Open this photo in gallery:

The finale of the Dior spring/summer 2026 show.Adrien Dirand/Supplied

The buzz on social media and in the press around the spring/summer 2026 haute couture shows in Paris has been remarkable. “Mind-numbingly incredible,” was British journalist Alexander Fury’s take on Chanel, as he described weightless silk mousseline sets, some adorned with hand-embroidered love letters. “Oh my God!” blogger Bryan Yambao (a.k.a. Bryanboy) gasped while filming a regal gold cape by Alessandro Michele for Valentino. And it was impossible not to share actor Anya Taylor-Joy’s delight when she opened what appeared to be a floral bouquet at Dior, only to discover it was actually a purse.

There’s no doubt that two major creative head debuts this season helped fuel the excitement: Matthieu Blazy at Chanel and Jonathan Anderson at Dior. Neither has worked at this complex level of fashion craftmanship before, and the pressure was on. Both Chanel and Dior are multibillion-dollar businesses that rely on creative genius to stir passion for the brand. While couture sales are a fraction of total revenue, their halo effect on ready-to-wear, accessories, fragrance and makeup is critical to the bottom line.

Problem to work on:
Answer these questions from the passage on the Paris haute couture shows:
(a) Which two designers made creative head debuts this season, and at which houses?
(b) What did Bryan Yambao film while gasping "Oh my God!"?
(c) What did the apparent floral bouquet that Anya Taylor-Joy opened at Dior turn out to be?

Information shown:
At the ML-DD-RSH-CAM with spin-orbit coupling level, Mg9Ni3Ge4O4 [Cc, monoclinic] shows an estimated energy band gap of 0.5 eV.

At the ML-HSE06 level, K2PoF6 [Immm, orthorhombic] shows an estimated energy band gap of 6.1 eV.

According to ML-HSE06, Sc7Ir2Se2 [Imm2, orthorhombic] has an estimated energy band gap of 0.0 eV.

According to ML-HSE06, Tm2NiGe2 [P4/mbm, tetragonal] (remark: 4f levels left out) has an estimated energy band gap of 0.0 eV.

At the ML-G0W0 with spin-orbit coupling level, C2H6TeI2 [C2/c] shows an estimated energy band gap of 2.7 eV.

At the ML-HSE06 level, MnZn2 [Cmmm, orthorhombic] shows an estimated energy band gap of 0.0 eV.

At the ML-HSE06+D3 level, GeAs4Se8 [C2, monoclinic] shows an estimated energy band gap of 1.3 eV.

According to ML-HSE06, SrCa3Si2 [Pmc21, orthorhombic] has an estimated energy band gap of 0.8 eV.

According to ML-HSE06, Hf3Zr3Sb2As6 [P-1, triclinic] has an estimated energy band gap of 0.0 eV.

At the ML-HSE06 level, Sc2W3N6 [Cm, monoclinic] shows an estimated energy band gap of 0.7 eV.

At the ML-HSE06 level, RhAgOPt [P-31m, trigonal] shows an estimated energy band gap of 0.0 eV.

At the ML-HSE06 level, NaLa(CN2)2 [I422, tetragonal] shows an estimated energy band gap of 4.4 eV.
Nb2WRh (space group P4/mmm) was studied in ML-r2SCAN, where its interband imaginary permittivity ε″ at 5 eV equals 17.6. Within ML-r2SCAN, Zn16IrZr2 (space group R3m) is found to have a charge-current spin polarization P_j of -2 %. Within ML-r²SCAN+U+rVV10, VON (space group Pmmn) is found to have a molecular-field ordering temperature of 99 K. Sn2CaRa3O6 (space group P-3m1) was studied in ML-r2SCAN, where its in-plane (ab) hole effective mass equals 0.77 m0. Within ML-r2SCAN, HfRa3Ge2O9 (space group P21/c) is found to have a highest lattice vibrational frequency of 858 cm-1. Within ML-r2SCAN, Ga5RuPt4 (space group I4mm) is found to have an interband imaginary permittivity ε″ at 1.5 eV of 20.7. Within ML-r2SCAN, Zr2W2Cs3N8 (space group P-4) is found to have an average volume per atom of 21.4 Å3/atom. YNiPd (space group Imma) was studied in ML-r2SCAN, where its wavelength at the reflectance minimum equals 535 nm. the C (111) (Fd-3m)/BaCu2S2 (101) (Pnma) heterojunction was studied in ML-r²SCAN+rVV10 with HSE06 band edges, where its CBO (film − the substrate) equals 2.51 eV. RhCoHoP2 (space group I-4m2) was studied in ML-r2SCAN (remark: 4f moments left out), where its degree of spin polarisation at the Fermi energy equals 7 %. Within ML-r2SCAN, BiAg8Ba3 (space group R3m) is found to have an interband imaginary permittivity ε″ at 1 eV of 35.8. Cu2Fr3O8 (space group R-3m) was studied in ML-r²SCAN+U, where its charge-current spin polarization P_j equals -22 %. CuN2H6I2 (space group R3) was studied in ML-r²SCAN+rVV10 shifted to the HSE06 gap, where its long-wavelength refractive-index anisotropy equals 0.143. Within ML-r2SCAN, Au5Sr6Ge (space group Immm) is found to have a wavelength at the reflectance minimum of 430 nm. AlFe4Ta2Si (space group P4/mmm) was studied in ML-r2SCAN, where its energy of cohesion equals 5.61 eV/atom. Sn3CuCe (space group I4mm) was studied in ML-r2SCAN, where its average volume per atom equals 24.6 Å3/atom. MoB2O6 (space group C2/c) was studied in ML-r²SCAN+rVV10 and r²SCAN, where its ω_LO,max equals 1448 cm-1. FeH2Br2 (space group Cccm) was studied in ML-r²SCAN+U+rVV10, where its estimated min. direct gap equals 2.70 eV. SrAcSnP3O12 (space group R-3) was studied in ML-r²SCAN+U and HSE06, where its total infrared intensity equals 12850 km/mol. Al2MnBe2Li2O7 (space group P3m1) (temperature: 300 K) was studied in ML-r²SCAN+U, where its cutoff frequency for 90% of the phonon heat transport equals 336 cm-1. Within ML-r²SCAN+U shifted to the HSE06 gap, NaCoH2GaP2O9 (space group P21/c) is found to have a direct absorption onset at α = 10 μm⁻¹ of 7.15 eV. Ta4Cs6Te25 (space group C2/c) was studied in ML-r²SCAN+rVV10 shifted to the HSE06 gap, where its direct absorption onset at α = 10 μm⁻¹ equals 1.81 eV. Ti2Ce2Mg3 (space group Cmmm) was studied in ML-r2SCAN, where its interband imaginary permittivity ε″ at 2 eV equals 23.8. SnNiSc4O (space group Cmcm) was studied in ML-r2SCAN, where its energy of cohesion equals 5.11 eV/atom.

Approximate values from a learned model for materials that may not exist (not first-principles results)

amorphous Si85Al12B3 oxide by ML-r²SCAN+rVV10 (remark: a learned potential made the glass) -> ρ 2.25 g/cm³
Te$_{0.73}$In$_{0.15}$Ga$_{0.12}$ glass by ML-r²SCAN+rVV10 (remark: a learned potential made the glass) -> ρ 5.62 g/cm³
non-crystalline Ca$_{0.68}$B$_{0.22}$Si$_{0.1}$ by ML-DFT (r2SCAN) (remark: a learned potential made the glass) -> ρ 2.05 g/cm³
amorphous Zr87Co13 oxynitride with 20% N by ML-r²SCAN+rVV10 (remark: a learned potential made the glass) -> ρ 5.59 g/cm³
amorphous Si54Co31S15 oxide by ML-r²SCAN+rVV10 (remark: a learned potential made the glass) -> ρ 2.90 g/cm³
Te$_{0.51}$La$_{0.49}$ glass by ML-r²SCAN+rVV10 (remark: a learned potential made the glass) -> ρ 5.96 g/cm³
amorphous Co36Nb40Ta14W10 by ML-DFT (r2SCAN) (remark: a learned potential made the glass) -> ρ 11.14 g/cm³
amorphous Fe78P10B12 by ML-DFT (r2SCAN) (remark: a learned potential made the glass) -> ρ 7.19 g/cm³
Estimates, from a fitted model

Each compound, then its ML-estimated formation enthalpy [eV/atom]
Ag2SnCl6 is -0.94
CsTaO3 is -2.87
NdSeI (Pnma) is -1.97
FBr is -0.58
Sm2Ti2AlInO10 is -3.27
K9Ca2CdAs5 is -0.65
SBa5O8 (P21/c) is -2.85
SiB2O5 is -2.87
SmTiAg4 is -0.18
CeOF is -4.15
LuBr3 is -2.12
ZrCu3Ni3Sb7 is -0.31
Rb4Y3Zr2Cl21 is -2.39
NiAl3 is -0.41
Eu3S4Cl is -2.26
BaNbFe4 is 0.07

Properties predicted by machine learning for known or invented materials:

With ML-r²SCAN+rVV10 with HSE06 band edges, we obtain for an osmium(0001) coating on lanthanum aluminate (101̄4) (rhombohedral perovskite type) an electron barrier of 1.89 eV. With ML-r²SCAN+rVV10 with HSE06 band edges, we obtain for a titanium nitride (001) coating on calcium oxide (110) (rock salt type) an electron barrier of 1.40 eV. With ML-r²SCAN+rVV10 with HSE06 band edges, we obtain for Cu3Au(111) on SrHfO3(001) (orthorhombic perovskite structure) an electron barrier of 2.31 eV. Calculations on K(110) on YAlO3(010) (orthorhombic perovskite structure) with ML-r²SCAN+rVV10 with HSE06 band edges yield an electron barrier of 3.01 eV. Calculations on a cobalt(0001) coating on tellurium dioxide (100) (paratellurite type) with ML-r²SCAN+rVV10 with HSE06 band edges yield an electron barrier of 1.98 eV. With ML-r²SCAN+rVV10 with HSE06 band edges, we obtain for a platinum(001) coating on Al₂SiO₅(101) (andalusite type) an electron barrier of 3.63 eV. Calculations on a scandium trialuminide (111) coating on barium tungstate (001) (scheelite type) with ML-r²SCAN+rVV10 with HSE06 band edges yield an electron barrier of 1.44 eV. Calculations on a palladium(111) coating on bismuth oxide (1̄01) (bismite type) with ML-r²SCAN+rVV10 with HSE06 band edges yield an electron barrier of 1.94 eV. With ML-r²SCAN+rVV10 with HSE06 band edges, we obtain for Ni(001) on C(001) (diamond structure) an electron barrier of 4.38 eV. Calculations on a magnesium(0001) coating on calcium fluoride (110) (fluorite type) with ML-r²SCAN+rVV10 with HSE06 band edges yield an electron barrier of 2.69 eV. With ML-r²SCAN+rVV10 with HSE06 band edges, we obtain for a titanium aluminide (101) coating on strontium fluoride (110) (fluorite type) an electron barrier of 2.55 eV. With ML-r²SCAN+rVV10 with HSE06 band edges, we obtain for a magnesium(0001) coating on SrO-ended strontium titanate (001) (cubic perovskite type) an electron barrier of 0.17 eV. Calculations on a hafnium(0001) coating on lead tungstate (101) (scheelite type) with ML-r²SCAN+rVV10 with HSE06 band edges yield an electron barrier of 1.21 eV. With ML-r²SCAN+rVV10 with HSE06 band edges, we obtain for a beryllium(0001) coating on barium oxide (110) (rock salt type) an electron barrier of 0.64 eV. With ML-r²SCAN+rVV10 with HSE06 band edges, we obtain for a hafnium(0001) coating on calcium molybdate (112) (scheelite type) an electron barrier of 0.55 eV. Calculations on a lead(001) coating on yttrium orthovanadate (110) (zircon type) with ML-r²SCAN+rVV10 with HSE06 band edges yield an electron barrier of 0.28 eV.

{"compound": "β-AlGaO3/β-AlGa0.75In0.25O3 interface (substrate: β-AlGaO3(010))", "method": "an ML model of a dielectric-dependent hybrid with spin–orbit coupling", "remark": "this method failed a lab check", "electron barrier from the first layer into the second [eV]": -0.57}
{"compound": "PbTi0.75Zr0.25O3/BiLuO3 interface (substrate: KTaO3(001))", "method": "an ML model of a dielectric-dependent hybrid with spin–orbit coupling", "remark": "this method failed a lab check", "electron barrier from the first layer into the second [eV]": 1.39}
{"compound": "β-Ga0.5Al1.5O3/β-In0.25Al0.75GaO3 interface (substrate: β-Ga2O3(−201))", "method": "an ML model of a dielectric-dependent hybrid with spin–orbit coupling", "remark": "this method failed a lab check", "electron barrier from the first layer into the second [eV]": -0.68}
{"compound": "PbSnO3/BaTi0.5Zr0.5O3 interface (substrate: SrTiO3(001))", "method": "an ML model of a dielectric-dependent hybrid with spin–orbit coupling", "remark": "this method failed a lab check", "electron barrier from the first layer into the second [eV]": 0.34}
Values estimated by a neural network for real and hypothetical materials (not simulated directly).

Calculations on ordered YbTa0.1Nb0.9O4 in P2, #3 with ML-r2SCAN yield a static relative permittivity of 26.7. Calculations on Mn3F8·12H2O in P-1, #2 with ML-r2SCAN+U and HSE06 yield a static relative permittivity of 5.43. Calculations on SrMg25Ni9O35 in P21, #4 with ML-r2SCANh yield a static relative permittivity of 11.5. With ML-r2SCAN, we obtain for ordered KIn0.5Ga0.5O2 in I-4, #82 a static relative permittivity of 9.0.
Estimates, from a fitted model

# ML-estimated linear thermal expansion coefficient [10⁻⁶/K]; ML-estimated Young's modulus [GPa]
GeInOs₂: 8.7 200
SrMg(SnN₃)₂: 9.6 170
Fe₀.₈Ir₀.₂: 9.0 210
CuTiBr6: 28.2 19
MnTe₃O₈: 10.6 100
Te₀.₇Se₀.₃: 26.1 39
Zn₂C (Fm3̄m): 11.9 220
Ti₅Al₂₄: 15.1 160
La₂Pt₂S₇: 11.9 80
Zr₃Si₀.₂Ge₀.₈C₂: 7.9 280
As₈S₇.₆₁₄Se₀.₄₈₆: 29.5 20
Ba₃Ge₄Te₅Se₂: 15.5 43
Nb₀.₁₁Rh₀.₈₉: 8.5 370
TaAl₂: 9.5 220
CrLiSe2: 18.0 79
B₀.₃₁In₀.₆₉P: 5.9 110
Zr₆Si₅ (Ibam): 8.9 230
Sr₃Cu₅Si₉O₂₆: 6.9 110
Ti3HCN: 8.7 350
CeGeO4: 5.9 170
TmVSe₄: 11.7 53
Rb₃Na(WO₄)₂: 30.0 38
CsTiPO₅: 9.3 130
Pt₀.₆₉Ir₀.₃₁ (Fm3̄m): 7.9 270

Approximate values from a learned model (not first-principles results).

crystal	symmetry	method	position of the reflectivity dip [nm]
orthorhombic HfZnSi	Pnma	ML-r2SCAN	468
Y6Ge2Li3Se	C2/m	ML-r²SCAN+rVV10	496
Sc4Pd5Ag	P4/mmm	ML-r2SCAN	433
trigonal CaTi3Bi2P2	P3m1	ML-r2SCAN	556
orthorhombic YScCu3	Cmcm	ML-r2SCAN	441
Sr6P2NS	P21/c	ML-r2SCAN	606
tetragonal LiBa2Pd9	P4/mmm	ML-r2SCAN	493
Ca5Pd2Ge	I4/mcm	ML-r2SCAN	502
Estimates, from a fitted model

# ML-estimated band gap E_g [electron-volts]
Sr0.95Eu0.05Se: 3.36
Zn2Bi2S5: 1.53
Sn2Bi2O7: 2.85
SbP3(PbO4)3: 4.02
Nd4TiLa4S4O10: 2.58
Tl4CaI6: 2.93
Zn(SbP2)2 (C2/m): 0.78
ZnIn2S2.06Te1.94: 1.89
CsFe3Pb2Cl14: 2.34
GdKS3Zn: 3.56
FeCu2Ge0.7Sn0.3Se4: 1.24
Cs2AgBiBr4.43I1.57: 2.17
GaAgGeTe4: 0.85
Ag0.9776Na0.2444Ga5.187Se7.591 (P-42m): 1.89
Fe4Bi3SO13: 2.28
NaGd3H6Br4O18: 4.94
Dy2NiPdO6: 1.63
YCu0.6Ag0.4Te2: 1.05
Ca2Bi2S5 (P-1): 1.38
Cd2GeTe4: 0.96
Rb3Au0.2H4.8Pd: 3.02
LuS4As: 2.39
HoAgTe2O6: 3.32
EuAg2SiS4: 2.27
MnHg0.01H2S0.99O5: 5.61
CrGeS3: 1.39
Pb0.85Mg0.15O: 2.53
YGd2ClO4: 5.20
Al3GaTe4: 1.98
AgSbCr4S8: 1.05
Mg3PN: 1.61
K0.6Rb0.4InTe2: 1.77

Estimates from a network trained on simulations for possibly hypothetical materials

- HgThN (space group P21/m), neutral N vacancy, N-rich: ML-DFT-r2SCAN formation energy 3.5 eV
- RbSb(PO4)2 (space group R-3), neutral O vacancy, O-rich: ML-DFT-r2SCAN formation energy 3.6 eV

CrNdO6 [C2]
functional: ML-r2SCAN+rVV10
spacing between the uppermost valence band and the next one of like spin: 0.16 eV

Estimates, from a fitted model

ML-estimated high-frequency dielectric constant
NiK$_5$HO$_4$ | 2.77
Al$_{0.91}$In$_{0.09}$N | 4.32
As$_{0.1}$P$_{0.9}$ | 10.5
KRb2F3 | 1.94
Al$_2$BaB$_2$S$_7$ | 4.49
Li$_2$BaSiS$_4$ | 4.40
Ir$_{0.67}$Te$_{0.7}$S$_{1.3}$ | 13.5
Eu3Ho2O7 | 4.09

Predictions of a model fitted to DFT for known or invented materials (not simulated directly):

non-crystalline W–Zr–O (22.3 at.% W, 3.6 at.% Zr and 74.1 at.% O) by ML-r2SCAN with HSE06's shift (remark: a learned potential made the glass; this method failed a lab check) -> predicted Tauc gap 4.03 eV
non-crystalline Lu–Te–Ta–O (20.2 at.% Lu, 8.2 at.% Te, 7.1 at.% Ta and 64.5 at.% O) by ML-r2SCAN with HSE06's shift (remark: a learned potential made the glass; this method failed a lab check) -> predicted Tauc gap 4.22 eV
non-crystalline ZnPS (atomic ratio Zn:P:S = 23:54:23) by ML-r2SCAN with HSE06's shift (remark: a learned potential made the glass; this method failed a lab check) -> predicted Tauc gap 1.86 eV
non-crystalline Zr–Al–Bi–Y–O (24.6 at.% Zr, 6.3 at.% Al, 2.5 at.% Bi, 1.8 at.% Y and 64.9 at.% O) by ML-r2SCAN with HSE06's shift (remark: a learned potential made the glass; this method failed a lab check) -> predicted Tauc gap 4.73 eV
non-crystalline Ta–Ti–O (19 at.% Ta, 11.2 at.% Ti and 69.8 at.% O) by ML-r2SCAN with HSE06's shift (remark: a learned potential made the glass; this method failed a lab check) -> predicted Tauc gap 4.31 eV
non-crystalline GeTeS (atomic ratio Ge:Te:S = 3:36:61) by ML-r2SCAN with HSE06's shift (remark: a learned potential made the glass; this method failed a lab check) -> predicted Tauc gap 0.93 eV
non-crystalline Al–Si–O–N (32.7 at.% Al, 11.5 at.% Si, 23.4 at.% O and 32.4 at.% N) by ML-r2SCAN with HSE06's shift (remark: a learned potential made the glass; this method failed a lab check) -> predicted Tauc gap 4.53 eV
amorphous B56Al44 oxide by ML-r2SCAN with HSE06's shift (remark: a learned potential made the glass; this method failed a lab check) -> predicted Tauc gap 6.88 eV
{"compound": "CsAgThSe3", "space_group": "Cmcm", "system": "at 300 K", "method": "ML-r²SCAN+rVV10", "frequency below which phonons contribute 90% of κL [1/cm]": 89}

A fitted model's guesses for real and hypothetical materials (not simulated directly):

| Crystal | Space group | Theory | Result |
|---|---|---|---|
| VI3 | R-3 | ML-r²SCAN+rVV10 | volume 34.6 Å³/atom |
| La3GaB6Ru11 | P-3m1 | ML-r2SCAN | magnitude of the spin polarization at the Fermi level 6.4 % |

Predictions of a model fitted to DFT (not first-principles results)

ML-DFT-r2SCAN run on Cu₂Ni₂Rh (C2/m) finished: unscreened Drude plasma energy = 4.86 eV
an ErSb(100) contact on tetragonal ZrO2(100) was studied in ML-r2SCAN+rVV10 with HSE06 band edges (remark: this method failed a lab check; 4f levels left out), where its electron injection barrier equals 1.20 eV.
I4/mmm NbGa3(101) on Pnnm In4Te3(010) was studied in ML-r2SCAN+rVV10 with HSE06 band edges (remark: this method failed a lab check), where its electron injection barrier equals 0.21 eV.
a Nb3Al2C(110) contact on cubic GeTe(110) was studied in ML-r2SCAN+rVV10 with HSE06 band edges (remark: this method failed a lab check), where its electron injection barrier equals 0.36 eV.
Within ML-r2SCAN+rVV10 with HSE06 band edges, a hexagonal La(0001) contact on HgCdTe2(001) [zincblende (100)] (remark: this method failed a lab check) is found to have an electron injection barrier of -0.35 eV.
a Nb5B6(010) contact on triclinic HfZrO4(101) [baddeleyite (-101)] was studied in ML-r2SCAN+rVV10 with HSE06 band edges (remark: this method failed a lab check), where its electron injection barrier equals 1.24 eV.
Within ML-r2SCAN+rVV10 with HSE06 band edges, an YB12(100) contact on PbF2(110) (remark: this method failed a lab check) is found to have an electron injection barrier of 1.65 eV.
Within ML-r2SCAN+rVV10 with HSE06 band edges, a ZrN(100) contact on Ag2GeS3(110) (remark: this method failed a lab check) is found to have an electron injection barrier of 0.39 eV.
a Ru(0001) contact on SnO2(100) was studied in ML-r2SCAN+rVV10 with HSE06 band edges (remark: this method failed a lab check), where its electron injection barrier equals -0.06 eV.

Task result:
(a) Matthieu Blazy made his debut at Chanel, and Jonathan Anderson made his at Dior.
(b) He filmed a regal gold cape by Alessandro Michele for Valentino.
(c) It turned out to be a purse.